Posted by: Jimmy For Reals on May 25, 2014
Photo by Victor Van Der Griendt
Whilst it might be early days to make such a call, David Douglas seems to be one of those ridiculously talented musical savants with the effortless ability to turn anything he touches into gold. He even has that real name thing going on, something which leads me to suspect that he has absolute confidence in the music he makes and doesn’t feel the need to represent himself through the medium of a catchy pseudonym. Of course that’s unnecessarily presumptuous, for all I know he’s as uncertain of his merits as anyone else, but going on his output to date it seems pretty safe to assume that this is an artist who knows what he is doing.
His latest offering typifies that sense of languid mastery – it’s generally less boisterous than his debut Royal Horticultural Society, but by reining in his approach Douglas has managed to refine his own individual voice. Stylistically it lands somewhere between the downbeat disco of Nicholas Jaar, the mutant folksiness of Throwing Snow and the pastoral haze of Gold Panda, and whilst he’s occasionally guilty of wearing these influences on his sleeve, Douglas does it so well that the similarities serve to compliment the tracks rather than diminish them. Its early days yet, but given the popularity of all of the above it seems pretty safe to assume that Moon Observations will be just as capable of appealing to a broader audience as it is to draw plaudits from heads.

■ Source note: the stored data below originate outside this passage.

DFT results

compound & space group & system & method & remark & result \\
\hline
Mo-site Na in free-standing 2H-MoS$_2$ single layer & - & - & r2SCAN+rVV10 & such values missed their lab check & transition level above valence band (-1/-2) 1.97 eV; transition level below conduction band (-1/-2) -0.20 eV; transition level relative to the vacuum level (-1/-2) -4.19 eV \\
N vacancy near the Si$_3$N$_4$/GaN interface, polar faces of GaN & - & 1.4 Å into the amorphous Si3N4 from interface 2, the N face, (000-1), of GaN against Si3N4, total charge +1, reaction: the N vacancy + H2 → 2 H on its cations & HISS & one path at one site in one model; the bonds that change differ from those named; the reactants have a lower arrangement; not checked against measurements & forward barrier 0.80 eV; reaction energy (final less initial state) -0.58 eV \\
single gas-phase pair of neutral Si and La atoms & - & spin-polarized (unrestricted), lowest state found & scalar-relativistic r2SCAN & - & net number of unpaired spins (1.4 Å apart) 1; net number of unpaired spins (1.5 Å apart) 1; net number of unpaired spins (1.6 Å apart) 1; net number of unpaired spins (1.8 Å apart) 1; net number of unpaired spins (2 Å apart) 1; net number of unpaired spins (2.2 Å apart) 1 \\
isolated Y atom on a suspended pristine 1H-NbS$_2$ monolayer & - & at its adsorption site & rev-vdW-DF2 & - & Bader charge of Y 1.77 e; Hirshfeld moment of Y 0.00 μB; net spin moment 0 μB; shortest Y-S distance 2.47 Å; shortest Y-Nb distance 3.51 Å \\
Sn in place of one Ni atom 0.1 Å below the Ni/Si-terminated NiSi(010) surface & - & axes b < a < c, Sn relaxes off the site & r2SCAN+rVV10 on rescaled rev-vdW-DF2 geometries & the same calculation in rev-vdW-DF2 missed its lab check on pure metals; metastable, as a structure with a displaced host atom lies lower & substitution energy (Sn taken from solid α-Sn, Ni returned to ferromagnetic solid Ni) 0.28 eV; segregation energy (from the like site 5.0 Å deep, negative if this site is favored) -3.92 eV \\
amorphous Al$_2$O$_3$ with 7.2 OH/nm² & - & reaction MoCl5 → MoCl4* + Cl* at a full inhibitor layer of hexafluoroacetylacetone (enol) (bound by Hhfac + OH* → C5HO2F6* + H2O; 2.7 per nm²), 1.11 nm² periodic slab, gas held at 10 Pa & transition-state theory on optB88-vdW//r2SCAN+rVV10 & not checked against measurements; a product has no bond to the surface, and might desorb; a surface atom is drawn up, over an unknown barrier; an unconfirmed saddle; one patch of a glass that a learned potential made; other bonds change too; the slab has a lower form; with estimated vibrations & log10 of the reverse rate constant in s⁻¹ (400 °C) -0.2 \\
Si vacancy near the interface of SiO2 on the polar faces of 4H-SiC (model 4) & - & 3.8 Å into the 4H-SiC from interface 2, the C face, (000-1), of 4H-SiC against SiO2, at a site bonded to 4 C, Fermi level at the VBM of 4H-SiC, against Si & DFT (r2SCAN) & one site in one model; not checked against measurements & formation energy (charge -1) 8.57 eV; formation energy (charge -2) 10.52 eV; formation energy (charge -3) 12.94 eV; formation energy (charge -4) 15.85 eV \\
YAl$_3$N$_4$ & Cm & substitutional Ta on the Y site, ordered alloy, under the most favorable growth conditions for the defect, Δμ_Ta = -1.09 eV and Δμ_Y = -2.31 eV relative to the elemental phases & r2SCAN with HSE06 band edges & the host itself is unstable; the chemical potentials are unsure; not checked against measurements & formation energy with Fermi level at valence band top (charge +2) -5.60 eV; formation energy with Fermi level at valence band top (charge 0) 0.58 eV; formation energy with Fermi level at valence band top (charge -1) 4.84 eV; formation energy with Fermi level at valence band top (charge -2) 8.93 eV \\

This said it isn’t without its weaker moments, notably with the incorporation of vocalists Petter Carlsen and Blaudzun on Sweet Moonflower and White Heat Blood respectively – they’re still great tracks, but considering the robustness of the production the vocals sound a little flimsy by comparison. For the most part though it’s a collection of sophisticated tunes for intelligent dancefloors, making similar moves to crowd favourites Caribou and Jamie XX without quite falling into their more pop wise territory. Good tunes abound but I’m giving extra points to Selene for its excellent wooden flute hook, also keep an eye out for the wobbly organ funk of Romanticism, the Gallic electroshock of Je Ne Sais Pas and the suitably epic title track Moon Observations, whose anthemic crescendo is a fitting way to end the album and really puts the icing on what was already a damn good cake.